Two—we can construct action on the ground in China after the raid that allows us to resolve the love triangle in the entirely typical way love triangles are resolved, with one character nobly sacrificing for the other (see Casablanca, ArmageddonGung Ho! and every romance novel ever).

And that’s the problem–there are sound reasons this movie is at least forty-five minutes too long and cutting that time wouldn’t make the remaining dialogue any better. This movie is not terrible in every way–it’s mainly poorly written and directed by a genius at shooting action who finally is not that good at story.

Recommendation

Don’t buy Pearl Harbor; I checked out a copy from my local public library, and it probably plays all the time on sites you already pay for. Apparently AMC+, whatever that is, is showing it for free. I mean–don’t check it out from your public library or watch it on AMC+ either because it just isn’t very good. But don’t pay money for it.

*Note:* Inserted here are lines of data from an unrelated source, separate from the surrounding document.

{"compound": "BrCu-IV", "expt.": "BrCu (F-43m): volume = 23.09 Å³/atom (diffraction)", "method": "PET-MAD-S 1.6+D3(BJ) (machine-learned potential)", "volume [Å³ per atom]": 21}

HISS gives B19 TiAu (space group Pmma) a calculated band gap of 0.00 eV. BEEF-vdW gives Au2Zn3Cu3 (space group Pmmn) (superlattice period 2 + 2) a calculated band gap of 0.00 eV. HSE06 hybrid DFT gives Hf3Te2Se (space group R32) a calculated band gap of 0.00 eV. r2SCAN meta-GGA gives Nb6InSn (space group P-4m2) (superlattice period 2 + 2) a calculated band gap of 0.00 eV. DFT (PBEsol) gives Ba2CrWNi2As4 (space group C222) (superlattice period 1 + 1) a calculated band gap of 0.00 eV. OFR2 gives TaNb2WGa2 (space group P4mm) (superlattice period 1 + 1) a calculated band gap of 0.00 eV. LAK predicts that ordered CrCoSi0.5Ge0.5 (space group P-6m2) (superlattice period 3 + 3) has a calculated band gap of 0.00 eV. DFT-LDA predicts that Sc2Os3Co (space group R-3m) has a calculated band gap of 0.00 eV. r2SCAN meta-GGA gives YLuBi2O8 (space group P-1) (superlattice period 2 + 2) a calculated band gap of 1.09 eV. AM05 gives ordered CsCuS0.5Se0.5 (space group Amm2) a calculated band gap of 1.84 eV. vdW-DF3-opt1 predicts that Sc2ZnS (space group Cmcm) has a calculated band gap of 0.00 eV. vdW-DF3-opt1 gives tungsten diboride (space group R-3m) a calculated band gap of 0.00 eV. As measured, WB2 (P63/mmc) has a band gap of 0 eV (metallic, no gap).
Simulation summary

According to r²SCAN+rVV10, the (10-11) surface of In3Te4 (space group R-3m) (ending in half a plane of In over Te, Te, In and In) has a direction-averaged surface stress (tensile positive) of 0.4 N/m.
At the r²SCAN level, the (101) surface plane of Co2CuY2 (space group Immm, no. 71) (half a plane of Cu termination above Y) shows a direction-averaged surface stress (tensile positive) of 2.2 N/m.
At the r²SCAN level, the (001) surface plane of B2LaOs2 (space group Fddd, no. 70) (Os termination above LaB2) shows a direction-averaged surface stress (tensile positive) of 0.9 N/m.
At the r²SCAN level, the (021) surface plane of Bi2CaO5 (space group Cmcm, no. 63) (half a plane of O termination above Ca) shows a direction-averaged surface stress (tensile positive) of 0.4 N/m.
At the r²SCAN level, the (10-10) surface plane of AgHoSn (space group P63mc, no. 186) (AgSn termination above 2 Ho) shows a direction-averaged surface stress (tensile positive) of 1.4 N/m.
According to r²SCAN, the (010) surface plane of BCo2Nb (space group P21/c, no. 14) (2 Co termination above NbB) has a direction-averaged surface stress (tensile positive) of 3.7 N/m.
According to r²SCAN+rVV10, the (001) surface of LaPdSb2 (space group P4/nmm) (ending in half a plane of Sb over La) has a direction-averaged surface stress (tensile positive) of 0.2 N/m.
At the r²SCAN level, the (010) surface plane of MgNiSc (space group Cmcm, no. 63) (Mg termination above Sc) shows a direction-averaged surface stress (tensile positive) of 0.4 N/m.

formula, symmetry, case, functional, "avg. 1NN radial relaxation around the defect (+ outward, − inward) [angstrom]", displacement d_max of the most displaced host atom [angstrom]
SnGe9Si6, R3m, "neutral Ge vacancy (site 2 of 9), 48-atom cell", r²SCAN, -0.612, 2.030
DFT results

Li2PbZrF8 (space group I-4, No. 82) by r²SCAN => average Bader volume per Li atom 3.2 Å^3, average Bader volume per Pb atom 19.7 Å^3, average Bader volume per Zr atom 9.3 Å^3, average Bader volume per F atom 14.3 Å^3
TiZn2Ge (space group P4/mmm, No. 123) by r²SCAN => mean atomic volume 14.7 Å3/atom
RbNa(BF4)2 (space group R-3m) by r²SCAN => mean atoms-in-molecules (AIM) charge on Rb 0.94 e, mean atoms-in-molecules (AIM) charge on Na 0.93 e, mean atoms-in-molecules (AIM) charge on B 2.52 e, mean atoms-in-molecules (AIM) charge on F -0.86 e
Hg3NbF6 (space group P-31m) by r2SCAN+rVV10 => occupation n_5d per Hg atom 10, Hg 5d-band center vs. EF (occupied states) -7.08 eV, occupation n_4d per Nb atom 2.2, Nb 4d-band center vs. EF (occupied states) -6.83 eV, occupation n_2p per F atom 5.5, F 2p-band center vs. EF (occupied states) -5.26 eV
Ca2Cu5Ga4 (space group Fmmm, No. 69) by r²SCAN => Ca-site Vzz 1.69 ×10²¹ V/m², asymmetry parameter of the electric field gradient at Ca 0.23, modulus of the calcium nuclear quadrupole coupling e²Qq/h 1.67 MHz, highest pure quadrupole resonance frequency of calcium 0.355 MHz, Ga-site Vzz -8.54 ×10²¹ V/m², asymmetry parameter of the electric field gradient at Ga 0.36
Bi2FeGaO6 (space group P21/c, No. 14) by r2SCAN+U => energy above the hull (EAH) 57 meV/atom, ρ_calc 8.94 g cm⁻³, formation energy with SOC -1.507 eV per atom
CuSbS2 (space group C2/c, No. 15) by r²SCAN => shortest Cu–S bond length 2.19 angstrom, shortest Sb–S bond length 2.47 angstrom
MgSn2O2(PO4)2 (space group Fdd2, No. 43) by r²SCAN => occupation n_2p per O atom 5.1, occupied O 2p band centre relative to the VBM -2.49 eV
CrFe2Ni9 (space group P4/mmm, No. 123) by r²SCAN => real dielectric function ε1(633 nm) -12, Im(ε) at 633 nm 35
Y4GaC2Bi (space group P-6m2, No. 187) by r²SCAN => electronic density of states at the Fermi level N(EF) 0.20 per eV per atom
Ba2GdInSe5 (space group Cmc21, No. 36) by r2SCAN+rVV10 => G 22.7 GPa, Young's modulus 57.3 GPa, Poisson's coefficient ν 0.26, ρ_calc 5.81 g cm⁻³, bulk modulus B 39.4 GPa, universal elastic anisotropy (AU) 0.53
ScCuIn2 (space group Cmcm) by r²SCAN => second-order elastic constant C11 141 GPa, second-order elastic constant C12 43.3 GPa, second-order elastic constant C13 81.9 GPa, second-order elastic constant C22 141 GPa, second-order elastic constant C23 52.6 GPa, second-order elastic constant C33 130 GPa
DFT results

Calculations on a sheet of InS (isotropic in-plane strain of +1%) with DFT-r2SCAN yield a hole eff. mass (directional harmonic avg.) of 0.518 m_0.
Calculations on CoNi2Si6 (Immm) (-3% uniaxial strain along [100]) with DFT-PBEsol yield a DOS within ~0.2 eV of EF of 0.143 states/eV per atom, a strain energy of 8.364 meV per atom and an axial stress under uniaxial loading (tensile positive) of -7.048 GPa.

DFT results

SrUF6 (space group P42/m) / r2SCAN+rVV10 / E_form -4.14 eV atom⁻¹
PtOF2 (space group Cmc21) / r2SCAN+D4 / E_form -1.14 eV atom⁻¹
chromium trihydride (space group R-3c) / r2SCAN / E_form 0.09 eV atom⁻¹
Cs3ScO3 (space group C2/m) / r2SCAN / E_form -2.18 eV atom⁻¹
Li2CaBeN2 (space group P21) / r2SCAN / E_form -0.78 eV atom⁻¹
BaAgAs (space group P-6m2) / HSE06 / E_form -0.89 eV atom⁻¹
K8Cu3O8 (space group P-1) / r2SCAN / E_form -1.18 eV atom⁻¹
LaFe2P2 (space group I4/mmm) / r2SCAN / E_form -0.92 eV atom⁻¹
NaOH·H2O (space group P21) / HSE06+D3 / E_form -1.27 eV atom⁻¹; vs measured: NaOH(H2O) (Pbca): formation enthalpy = -732.7 kJ/mol (298 K)
cobalt antimony sulfide (space group Pca21) / r2SCAN+rVV10 / E_form -0.38 eV atom⁻¹
HfO2 (space group I4/mmm) / r2SCAN / E_form -3.58 eV atom⁻¹; vs measured: HfO2 (monoclinic, P21/c): formation enthalpy = -1113 kJ/mol, or -3.8457 eV/atom (298 K)
Rb7Ni2F11 (space group I4/mmm) / r2SCAN+U / E_form -2.77 eV atom⁻¹
rock-salt tin arsenide / r2SCAN+rVV10 / E_form -0.09 eV atom⁻¹
NaYCl4 (space group P2/c) / r2SCAN0 / E_form -2.51 eV atom⁻¹
ThOI (space group R-3m) / r2SCAN+rVV10 / E_form -2.74 eV atom⁻¹
CsBiCoO4 (space group P1) / r2SCAN+U / E_form -1.18 eV atom⁻¹
Y3Au2 (space group P4/mbm) / PBE / E_form -0.73 eV atom⁻¹
LuAgOTe (space group P4/nmm) / r2SCAN+rVV10 / E_form -1.98 eV atom⁻¹
Nb2Co7 (space group Fmmm) / r2SCAN / E_form -0.05 eV atom⁻¹
Li2SrTiO4 (space group P3121) / HSE06 / E_form -2.80 eV atom⁻¹
LiFeV2O7 (space group C2) / r2SCAN+U / E_form -2.23 eV atom⁻¹
Cs3Sn2I2Cl5 (space group I4/mmm) / HSE06 / E_form -1.49 eV atom⁻¹
LaEuO2Se (space group I4mm) / r2SCAN / E_form -3.06 eV atom⁻¹
BaMnBiF (space group P4/nmm) / r2SCAN / E_form -1.96 eV atom⁻¹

First-principles data

- ordered Sr0.5Ca0.5Te (R3m): MS0 mean atomic volume 35.8 Å³/atom
- Co1 Cu1 Ti1 W1 (Pmmm), -1% uniaxial strain along [001]: HSE06 hybrid DFT computed energy band gap 0.00 eV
Computed values

With PBE, we obtain for IrAl$_2$ intermetallic (space group I4/mcm) (in the unit cell of IrCo$_2$) a density of electronic states g(E) within roughly 0.4 eV on either side of the Fermi level of 0.456 states/eV per atom.

Calculations on Co3Pd2Si10 (space group C2/m) with MACE-MPA-0 (machine-learned potential) yield an E$_f$ of -0.37 eV atom⁻¹.

Calculations on a sheet of HfZrS3Se with PBEsol yield an electron affinity (EA) of 5.45 eV.

With PBEsol, we obtain for PdAu$_4$ intermetallic (space group C2/m) ((010)-plane biaxial strain: -1.5%) (remark: doubtful) a total energy per atom referenced to zero strain of 3.639 meV/atom.

Calculations on a sheet of VOCl (biaxial in-plane strain ε = +2%) with HSE06 yield a magnetic moment of 0.67 μB/atom.

Calculations on tetragonal FeTe with r2SCAN+rVV10 (remark: doubtful) yield a minimum optical phonon frequency ω$_{min}$ at the Γ point (imaginary modes negative) of 90.02 cm⁻¹.

Calculations on HfZrO$_4$ (hafnium zirconium oxide) (space group P2$_1$/c) with PBEsol yield a structural energy difference relative to the R$\bar{3}$m form of 8.24 meV/atom.

With rSCAN, we obtain for Ti$_2$CN (space group R$\bar{3}$m) a cell volume per atom of 9.8 Å³ per atom.

Calculations on Ba$_8$Sb$_4$OH$_2$ (space group I4/mmm) with PBEsol yield an electron band mass of 0.16 mₑ.

With PBEsol, we obtain for AgCu2In (space group P3m1) a ⟨v$_F$⟩ of 9.311 10⁵ m/s.

Calculations on cubic TiPbO$_3$ (at 12 GPa) with PBE yield a minimum optical phonon frequency ω$_{min}$ at the Γ point (imaginary modes negative) of -109.8 cm⁻¹, a mean electronic dielectric constant ε$_∞$ of 8.427, an orientationally averaged refractive index in the long-wavelength limit of 2.903 and a birefringence Δn (n$_e$ − n$_o$) of 0.000. In experiments on TiPbO3 (P4mm) at ambient pressure, the electronic permittivity is 7 (300 K). In experiments on TiPbO3 (tetragonal, P4mm) at ambient pressure, the refractive index is 2.75 (at 589 nm).

With PBE, we obtain for Mo$_2$Ti$_2$CN (space group Cmmm) (remark: doubtful: it includes the strain energy of another functional's geometry) an E$_f$ of -0.67 eV atom⁻¹.

With PET-OMAD-S (machine-learned potential), we obtain for Ge5SSe2Te2 (space group Cm) (-4.5% biaxial strain in the (001) plane, other dimensions held) a total energy per atom referenced to zero strain of 30.45 meV/atom and an avg. in-plane stress (+ = tension) of -5.124 GPa.

With PBE, we obtain for La$_2$YLuO$_6$ (lanthanum yttrium lutetium oxide) (space group P3m1) (+0.5% [11$\bar{2}$0] uniaxial strain) a cell length a of 3.787 angstrom, a lattice parameter c of 11.94 angstrom, a volumetric mass density of 7.112 g/cc, an average distance from each atom to its closest neighbor of 2.331 angstrom, a minimum first-shell distance around La of 2.303 angstrom and a largest La–ligand distance in the first coordination shell of 2.742 angstrom.

With PET-MAD-S 1.6 (machine-learned potential), we obtain for GaInPAs (space group R3m) ((0001)-plane biaxial strain: -0.75%) a minimum optical phonon frequency ω$_{min}$ at the Γ point (imaginary modes negative) of 59.55 cm⁻¹.

Calculations on WC-type NbN ((0001)-plane biaxial strain: +3%) with PBEsol yield a cell volume per atom of 11.2 Å³ per atom. Experimentally, unstrained NbN (P-6m2) has a volume of 10.44 Å³/atom (diffraction).

With r²SCAN, we obtain for a sheet of Bi an in-plane ⟨Y$_{2D}$⟩ of 26.98 N/m.

With PBE, we obtain for La$_4$CoCd intermetallic (space group F$\bar{4}$3m) a magnetic moment of 0.00 μB/atom.

Calculations on Ga5P4As (space group I-4m2) with PET-OMAD-S (machine-learned potential) yield a cell volume per atom of 20.6 Å³ per atom.

Calculations on InGaSe$_2$ (indium gallium selenide) (space group R3m) with MACE-MPA-0+D3(BJ) (machine-learned potential) yield an E$_f$ of -0.53 eV atom⁻¹.

Calculations on Ge$_9$Si$_7$ (space group P3m1) ((10$\bar{1}$0)-plane biaxial strain: +1.5%) with PBE yield a total energy per atom referenced to zero strain of 4.775 meV/atom and an avg. in-plane stress (+ = tension) of 2.377 GPa.

With GFN1-xTB (tight binding), we obtain for CuPt-ordered Ga$_2$PAs a cell volume per atom of 23.2 Å³ per atom.

With PBEsol, we obtain for Pd$_2$TeSe$_3$ (space group P2$_1$) (+0.5% [001] uniaxial strain) a cell volume per atom of 20.4 Å³ per atom.

Calculations on PdAg3 (space group I4/mmm) (-1.5% uniaxial strain along [001]) with LDA yield a theoretical bandgap energy of 0.00 eV.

Simulation summary

PW6B95-D3(BJ)//ωB97X-D3(BJ) predicts that the vapor-phase conversion of InF3 and Al(C2H5)3 into In(C2H5)F2 and Al(C2H5)2F by exchange of ligands (remark: not checked against measurements) has a H(products) − H(reactants) at 298 K of -174.8 kJ mol⁻¹. r²SCAN-D4//PBE0-D3(BJ) gives the gas-phase reaction AlH(CH3)Cl → Al(CH2)Cl + H2 (remark: not checked against measurements) a 298 K enthalpy of reaction of 295.4 kJ mol⁻¹. ωB97M(2)//PBE0-D3(BJ) gives the gas-phase reaction Ta(NtBu)(NMe2)3 + SiH4 → Ta(NtBu)H(NMe2)2 + SiH3(NMe2) (remark: not checked against measurements) a molar enthalpy of reaction, Δ_rH_m, at 298 K of 50.5 kJ mol⁻¹. CCSD(T)//PBE0-D3(BJ) predicts that the gas-phase reaction TiH4 + HF → TiH3F + H2 (remark: not checked against measurements) has a molar enthalpy of reaction, Δ_rH_m, at 298 K of -236.0 kJ mol⁻¹. optB88-vdW//PBE0-D3(BJ) gives the gas-phase reaction SiF(CH3)3 → SiF(CH2)(CH3)2 + H (remark: not checked against measurements) a 298 K enthalpy of reaction of 419.3 kJ mol⁻¹. ωB97M-V//PBE0-D3(BJ) predicts that the gas-phase reaction HfCl3(NiPr2) → HfCl3(NHiPr) + propene (remark: not checked against measurements) has a molar enthalpy of reaction, Δ_rH_m, at 298 K of 77.3 kJ mol⁻¹, a Gibbs free energy of reaction at 298 K and 1 bar of 19 kJ mol⁻¹, a Gibbs free energy of reaction at 500 K and 1 bar of -22 kJ mol⁻¹ and a Gibbs free energy of reaction at 700 K and 1 bar of -62 kJ mol⁻¹. PBE0-D3(BJ) predicts that the gas-phase reaction Y(OiPr)3 → YH(OiPr)2 + Me2CO (remark: not checked against measurements) has a molar enthalpy of reaction, Δ_rH_m, at 298 K of 230.9 kJ mol⁻¹ and a reaction entropy at a temperature of 298 K and a pressure of 1 bar of 174 J/(mol K). r²SCAN+rVV10//PBE0-D3(BJ) predicts that the gas-phase reaction AlHCl2 → AlHCl + Cl (remark: not checked against measurements) has a 298 K enthalpy of reaction of 485.5 kJ mol⁻¹. CCSD(T)//ωB97X-D3(BJ) predicts that the gas-phase oxidative addition CoCp(CO) + CH3OH → CoH(CH3O)Cp(CO) (remark: the same calculation in ωB97M-V missed its lab check on transition metals' reaction enthalpies; a large T1 diagnostic) has a H(products) − H(reactants) at 298 K of -7.9 kJ mol⁻¹. PBE0-D3(BJ)//ωB97X-D3(BJ) predicts that the gas-phase reaction Ru(C2H5)Cp(CO)2 + Si(NH2)4 → Ru(NH2)Cp(CO)2 + Si(NH2)3(CH2CH3) (second reactant: a molecular model of an amino group; surface modeled: silicon nitride) (remark: not checked against measurements) has a H(products) − H(reactants) at 298 K of 100.0 kJ mol⁻¹. PBE0-D3(BJ) gives the gas-phase reaction Sn(iBu)Cl3 → SnHCl3 + Me2C=CH2 (remark: not checked against measurements) a molar enthalpy of reaction, Δ_rH_m, at 298 K of 126.3 kJ mol⁻¹ and a reaction entropy at a temperature of 298 K and a pressure of 1 bar of 161 J/(mol K). PBE0-D3(BJ) gives the gas-phase reaction Nb(CH3O)5 → NbH(CH3O)4 + HCHO (remark: not checked against measurements) a 298 K enthalpy of reaction of 211.8 kJ mol⁻¹ and an entropy change on reaction at a temperature of 298 K and a pressure of 1 bar of 157 J/(mol K). PBE0-D3(BJ)//ωB97X-D3(BJ) gives the vapor-phase conversion of Zn(C2H5)2 and Al(CH3)3 into Zn(C2H5)(CH3) and Al(C2H5)(CH3)2 by exchange of ligands (remark: not checked against measurements) a H(products) − H(reactants) at 298 K of -2.8 kJ mol⁻¹. CCSD(T)//PBE0-D3(BJ) predicts that the gas-phase reaction MgBr2 + H2O → MgBr(OH) + HBr (remark: not checked against measurements) has a molar enthalpy of reaction, Δ_rH_m, at 298 K of 76.9 kJ mol⁻¹. r²SCAN-D4//ωB97X-D3(BJ) predicts that the gas-phase reaction CH3CH2OH + cyclo[OSiH2OSiH2] → CH3CH2OSiH2OSiH2OH (second reactant: a molecular model of a siloxane ring of two Si; surface modeled: silica) (remark: not checked against measurements) has a H(products) − H(reactants) at 298 K of -131.4 kJ mol⁻¹. PW6B95-D3(BJ)//ωB97X-D3(BJ) gives the gas-phase protolysis RhCp(CO)2 + N2H4 → Rh(NH2NH)(CO)2 + CpH (remark: the same calculation in ωB97M-V missed its lab check on transition metals' reaction enthalpies) a H(products) − H(reactants) at 298 K of 93.1 kJ mol⁻¹. PBE0-D3(BJ) gives the gas-phase reaction Al(iPr-amd)Cl2 → AlCl2 + iPr-amd (iPr-amd: N,N'-diisopropylacetamidinate) (remark: not checked against measurements) a 298 K enthalpy of reaction of 512.6 kJ mol⁻¹ and an entropy change on reaction at a temperature of 298 K and a pressure of 1 bar of 202 J/(mol K). RPBE//PBE0-D3(BJ) predicts that the gas-phase reaction SiI3OH → SiI2OH + I (remark: not checked against measurements) has a 298 K enthalpy of reaction of 239.3 kJ mol⁻¹. r²SCAN-D4//PBE0-D3(BJ) predicts that the gas-phase reaction ReO3Me + NH3 → ReO3(NH2) + CH4 (remark: not checked against measurements) has a molar enthalpy of reaction, Δ_rH_m, at 298 K of -48.4 kJ mol⁻¹. PW6B95-D3(BJ)//ωB97X-D3(BJ) predicts that the gas-phase silylation reaction AlH(CH3)2 + SiH4 → Al(SiH3)(CH3)2 + H2 (remark: not checked against measurements) has a H(products) − H(reactants) at 298 K of 7.5 kJ mol⁻¹. r²SCAN-D4//ωB97X-D3(BJ) predicts that the gas-phase conversion of Al(CH3)2Cl to Al(HCOO)(CH3)Cl via protonolysis by HCOOH with release of CH4 has a H(products) − H(reactants) at 298 K of -208.1 kJ mol⁻¹. ωB97M(2)//PBE0-D3(BJ) gives the gas-phase reaction P(NEtMe)3 → PH(NEtMe)2 + MeN=CHMe (remark: not checked against measurements) a molar enthalpy of reaction, Δ_rH_m, at 298 K of 94.8 kJ mol⁻¹. CCSD(T)//PBE0-D3(BJ) predicts that the gas-phase reaction Zr(iBu)Cl3 → ZrHCl3 + Me2C=CH2 (remark: not checked against measurements) has a molar enthalpy of reaction, Δ_rH_m, at 298 K of 126.1 kJ mol⁻¹. ωB97M-V//ωB97X-D3(BJ) predicts that the gas-phase ligand substitution of TaF5 with SiH3N(CH3)2, giving Ta(N(CH3)2)F4 and releasing SiH3F (remark: not checked against measurements) has a H(products) − H(reactants) at 298 K of -28.0 kJ mol⁻¹, a reaction free energy ΔG at 100 °C and 1 bar of -27.2 kJ mol⁻¹, a reaction free energy ΔG at 200 °C and 1 bar of -26.5 kJ mol⁻¹, a reaction free energy ΔG at 300 °C and 1 bar of -25.8 kJ mol⁻¹ and a reaction free energy ΔG at 400 °C and 1 bar of -24.9 kJ mol⁻¹. ωB97M-V//ωB97X-D3(BJ) gives the gas-phase abstraction Rh(Me-amd)(CO)2 + OH → Rh(CH3NC(CH2)NCH3)(CO)2 + H2O (Me-amd: N,N'-dimethylacetamidinate) (remark: this method missed its lab check on transition metals' reaction enthalpies) a H(products) − H(reactants) at 298 K of -85.2 kJ mol⁻¹, a reaction free energy ΔG at 100 °C and 1 bar of -84.6 kJ mol⁻¹, a reaction free energy ΔG at 200 °C and 1 bar of -84.9 kJ mol⁻¹, a reaction free energy ΔG at 300 °C and 1 bar of -85.4 kJ mol⁻¹ and a reaction free energy ΔG at 400 °C and 1 bar of -86.0 kJ mol⁻¹. PBE0-D3(BJ) gives the gas-phase reaction AlCl2(O2CH) → AlHCl2 + CO2 (remark: not checked against measurements) a molar enthalpy of reaction, Δ_rH_m, at 298 K of 173.7 kJ mol⁻¹ and a reaction entropy at a temperature of 298 K and a pressure of 1 bar of 155 J/(mol K). PW6B95-D3(BJ)//ωB97X-D3(BJ) predicts that the gas-phase insertion reaction of SiF2 with RhCl(CO)2 giving Rh(SiClF2)(CO)2 (remark: the same calculation in ωB97M-V missed its lab check on transition metals' reaction enthalpies) has a H(products) − H(reactants) at 298 K of -225.3 kJ mol⁻¹. CCSD(T)//ωB97X-D3(BJ) gives the gas-phase silylation reaction TaBr5 + Si2H6 → Ta(SiH3)Br4 + SiH3Br (remark: not checked against measurements) a H(products) − H(reactants) at 298 K of 27.5 kJ mol⁻¹. ωB97M-V//PBE0-D3(BJ) gives the gas-phase reaction SiH2(NHtBu)2 → Si(NHtBu)2 + H2 a molar enthalpy of reaction, Δ_rH_m, at 298 K of 125.8 kJ mol⁻¹, a Gibbs free energy of reaction at 298 K and 1 bar of 91 kJ mol⁻¹, a Gibbs free energy of reaction at 500 K and 1 bar of 67 kJ mol⁻¹ and a Gibbs free energy of reaction at 700 K and 1 bar of 44 kJ mol⁻¹. CCSD(T)//ωB97X-D3(BJ) predicts that the gas-phase insertion reaction of SiH2 with Al(CH3)2Cl giving Al(SiH2Cl)(CH3)2 has a H(products) − H(reactants) at 298 K of -139.0 kJ mol⁻¹. r²SCAN-D4//PBE0-D3(BJ) predicts that the gas-phase reaction SiCl3(StBu) → SiCl3(SH) + Me2C=CH2 (remark: not checked against measurements) has a molar enthalpy of reaction, Δ_rH_m, at 298 K of 78.1 kJ mol⁻¹. PW6B95-D3(BJ)//ωB97X-D3(BJ) predicts that the gas-phase abstraction Ru(cymene)(chd) + H → Ru(cyclo[C(C(CH3)2)CHCHC(CH3)CHCH])(chd) + H2 (chd: 1,3-cyclohexadiene, cymene: p-cymene) (remark: the same calculation in ωB97M-V missed its lab check on transition metals' reaction enthalpies) has a H(products) − H(reactants) at 298 K of -76.0 kJ mol⁻¹.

You can probably see Tora! Tora! Tora! for free sometime, and you should see it, but don’t buy the steelbook unless you have some sort of steelbook problem, like I do. Maybe buy Paul McCartney’s early solo album Ram, which features the song “Uncle Albert/ Admiral Halsey.”

Or, like Rafe, you can start at The Battle of Britain. Wings of Glory is an excellent miniatures game with a Battle of Britain Starter Set–with cool models–you can get Stukas and Hurricanes in the expansions. Other expansions have Japanese and American planes.